Average 2023 production of 9,025 boe/d(1) generated AFF of $91.8 million ($1.03 per share). InPlay returned $16.5 million to shareholders through our monthly base dividend and normal course issuer bid (“NCIB”) share repurchases. The Company maintained its balance sheet strength with a net debt to EBITDA ratio of 0.5x and total debt capacity of $110 million, allowing the financial flexibility to take advantage of strategic opportunities and weather periods of market volatility.
InPlay achieved strong before tax estimated net present values (“NPV”) of future net revenues associated with our 2023 year-end reserves and discounted at 10% (“NPV BT10”) although impacted by weaker future commodity prices in comparison to December 31, 2022. Forecasted WTI and AECO prices used in the Reserve Report decreased by 8% and 48% in year one and 4% and 23% in year two respectively. The Company achieved NPV BT10 reserve values of $242 million (PDP), $571 million (TP) and $824 million (TPP) based on a three independent reserve evaluator average pricing, cost forecast and foreign exchange rates as at December 31, 2023 as used in the Reserve Report.

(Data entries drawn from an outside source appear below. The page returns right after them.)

DFT results

CoRuWTe6 [P-1] by r²SCAN+rVV10 => formation enthalpy -0.17 eV atom⁻¹
MoAgPO4F2 [C2, #5] by r²SCAN+U => formation enthalpy -2.12 eV atom⁻¹
Ru2Fe4ZrSc2Sb3 [I4/mmm, #139] by PBEsol => formation enthalpy -0.38 eV atom⁻¹
MgB12H9 [C2, #5] by r²SCANh => formation enthalpy -0.25 eV atom⁻¹
ScO2 [P42/nmc, #137] by r2SCAN => formation enthalpy -2.87 eV atom⁻¹
MgCu2O4 [I41/amd, #141] by r2SCAN => formation enthalpy -1.25 eV atom⁻¹
Ag2GaBO4 [P1] by r2SCAN => formation enthalpy -1.47 eV atom⁻¹
MoTiSi2 [Cm, #8] by r2SCAN => formation enthalpy -0.58 eV atom⁻¹
Mo3NiTe4 [P-1, #2] by r²SCAN+rVV10 => formation enthalpy -0.23 eV atom⁻¹
B2TeS2 [P-1, #2] by r²SCAN+rVV10 => formation enthalpy -0.37 eV atom⁻¹
BaCa2O3 [Pnma] by r2SCAN => formation enthalpy -2.81 eV atom⁻¹
HgGe2Bi2 [I41/amd, #141] by r²SCAN+rVV10 => formation enthalpy 0.23 eV atom⁻¹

InPlay remains focused on disciplined development of our high rate of return assets with a focus on maximizing free adjusted funds flow alongside a reasonable production growth profile while maintaining conservative leverage ratios, with the ultimate goal of maximizing returns to shareholders. The Company will remain disciplined and flexible and can quickly adjust capital activity to respond to changing market conditions.
Outlook and Operations Update:
InPlay’s capital program for the first quarter of 2024 started with a two (1.9 net) ERH well pad in Willesden Green which came on production at the end of February and is in the early stages of cleanup. Drilling of three (3.0 net) Pembina Cardium ERH wells has been completed with completion operations currently underway. These wells are expected to come on production by the end of March and offset five successful wells drilled in 2023 characterized by low decline rates and high light oil and liquids weightings. An additional two (0.3 net) non-operated Willesden Green ERH wells have recently been drilled, are being completed, and are expected to come online in mid-March with another one (0.35 net) non-operated Willesden Green ERH well drilled in March and expected to be on production in the second quarter.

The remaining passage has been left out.